American evangelicalism has emerged in the 21st century not as a prophetic witness but as a political action committee, not as a proclaimer of the glory of Christ but a purveyor of pragmatism and production values.

We take God lightly. We treat him flippantly. We are too busy saying “whee” in church when we should be saying “woe is me.” The weightiness, the gravity, the all-encompassing and awe-inspiring glory of the Creator God, the Great I AM, is woefully neglected in far too many places where something resembling worship takes place.

But God will not have it.

In Isaiah 60 we see the enormity of the effect on the church and on the world of the God who lives. Think of all the ways we try to make the church appealing that have almost nothing to do with God. God almost seems like an afterthought, or a benevolent grandpa sitting in the corner admiring our concerts to ourselves. There is no glory in those exercises.
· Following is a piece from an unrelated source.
When YSc3Rh4Te4 (P-43m) is calculated with mBEEF, the cell volume per atom is 21 Å3/atom.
Ba$_{2}$CdO$_{3}$ [Pnma, No. 62] was studied in DFT-r2SCAN, where its harmonic mean of the directional hole effective masses equals 2.114 mₑ.

titanite-type CaSi2O5 [C2/c] was studied in BLYP (remark: doubtful), where its harmonic mean of the directional hole effective masses equals 2.537 mₑ.

CsAsF4 [C2] was studied in SCAN+rVV10 (remark: doubtful), where its harmonic mean of the directional hole effective masses equals 5.659 mₑ.

Within DFT-PBEsol, Sb2O3 [P63mc] (at 4 GPa) is found to have a harmonic mean of the directional hole effective masses of 0.802 mₑ.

In the end, if we will have glory it MUST come from God.
Our light comes from HIM shining over us – Is. 60:1
His glory will appear over us – v.2
The radiance is a reflection of him – v.5
The praises will go to the LORD – v.6
He will glorify HIS beautiful house – v.7

This theme runs throughout the entire book of Isaiah. In the midst of ruins, the Lord reigns:

For the High and Exalted One,
who lives forever, whose name is holy, says this:
“I live in a high and holy place.”
 (Isaiah 57:15)

Heaven is my throne,
and earth is my footstool.
Where could you possibly build a house for me?
 (Isaiah 66:1)

God is enthroned above the circle of the earth;
its inhabitants are like grasshoppers.
 (Isaiah 40:22)

Look, the nations are like a drop in a bucket;
they are considered as a speck of dust on the scales;
he lifts up the islands like fine dust.
 (Isaiah 40:15)

And this commences of course with Isaiah 6:

I saw the Lord seated on a high and lofty throne, and the hem of his robe filled the temple. And the angels are calling Holy Holy Holy and Isaiah is utterly undone. “I am unclean. Woe is me!”

And it is out of this divine discombobulation, this awestruck reconstitution, that the missional mandate is given. And this is always the case with great moves of God in which men are tools in his hands—they always begin with gospel exultation. Mission begins not with leadership skills or leadership strategies, but a glorious encounter with the living God.
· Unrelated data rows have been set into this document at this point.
Computed values

TlF (thallium fluoride) (P4/nmm)
functional: r2SCAN+rVV10
electrons per atom (filled shells, Tl 6s): 1.7
band centre from the valence band top (filled shells, Tl 6s): -2.52 eV
electrons per atom (filled shells, Tl 6p): 0.7
band centre from the valence band top (filled shells, Tl 6p): -2.89 eV
electrons per atom (filled shells, F 2p): 5.6
band centre from the valence band top (filled shells, F 2p): -2.75 eV

Sr₃Au₂Ge₂ (C2/m)
functional: DFT (r2SCAN)
interband ε2 (3 eV): 8.5
interband ε2 (5 eV): 5.7

Na₂LiHgCl₅ (Cmc2₁)
functional: r2SCAN+rVV10
mean Bader basin volume (Na): 10.1 Å³
mean Bader basin volume (Li): 3.5 Å³
mean Bader basin volume (Hg): 19.4 Å³
mean Bader basin volume (Cl): 31.7 Å³

Ca₃LaPt₂ (Pmc2₁)
functional: DFT (r2SCAN)
energy of formation: -0.82 eV/atom

KLaP₂Se₆ (P2₁/c)
functional: r2SCAN+rVV10
nearest neighbours (P–Se): 2.16 Å
nearest neighbours (La–Se): 3.10 Å
nearest neighbours (K–Se): 3.29 Å

Ag₂TcF₇ (C2/c)
functional: DFT (r2SCAN)
volume: 13.8 Å³/atom

BaAl₂H₈ (barium tetrahydroaluminate) (R3̄m)
functional: hybrid DFT (HSE06)
calculated least direct gap: 5.17 eV
calculated band gap with spin-orbit coupling: 4.84 eV

CsRbNpS₃ (C2/c)
functional: r2SCAN+rVV10
quadrupole coupling size (Rb): 12.7 MHz
highest NQR line (Rb): 6.70 MHz

CsCuCl₂F (I4/mmm)
functional: r2SCAN+U+rVV10
net moment: 0.00 μB/atom

Mg₇Rh₂In₂ (Immm)
functional: DFT (r2SCAN)
energy of formation: -0.29 eV/atom

C₁₃H₁₃NOS (Pc)
functional: r2SCAN+rVV10
mean Bader charge (C): 0.03 e
mean Bader charge (H): 0.16 e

Look, what America needs, brothers and sisters, is not merely believers in God, but worshipers of God—not people simply willing to mentally assent to the reality of the supreme being, willing perhaps to accommodate acknowledgment of him into their weekly schedule, willing to nod at him on social media as a missing “value” in society, but people willing to offer their whole hearts to the reality of the glory of the one true God YHWH, willing to surrender their days—their very lives—to him, willing to reorient their very existence around the One in whom we live and move and have our being.

When we look back at the genuine moves of God throughout history we inevitably find a preaching of God that is drenched in majesty. Movements begun through the preaching of the glory of the church fizzle out quickly. But movements begun through the preaching of the glory of God have captured whole counties and countries. They have changed the face of the globe.

A domesticated, privatized god moves nothing. But the majesty of the God of the Scriptures is like a heavenly magnet, drawing and repelling, reshaping the very world into a reflection of his foreordained designs.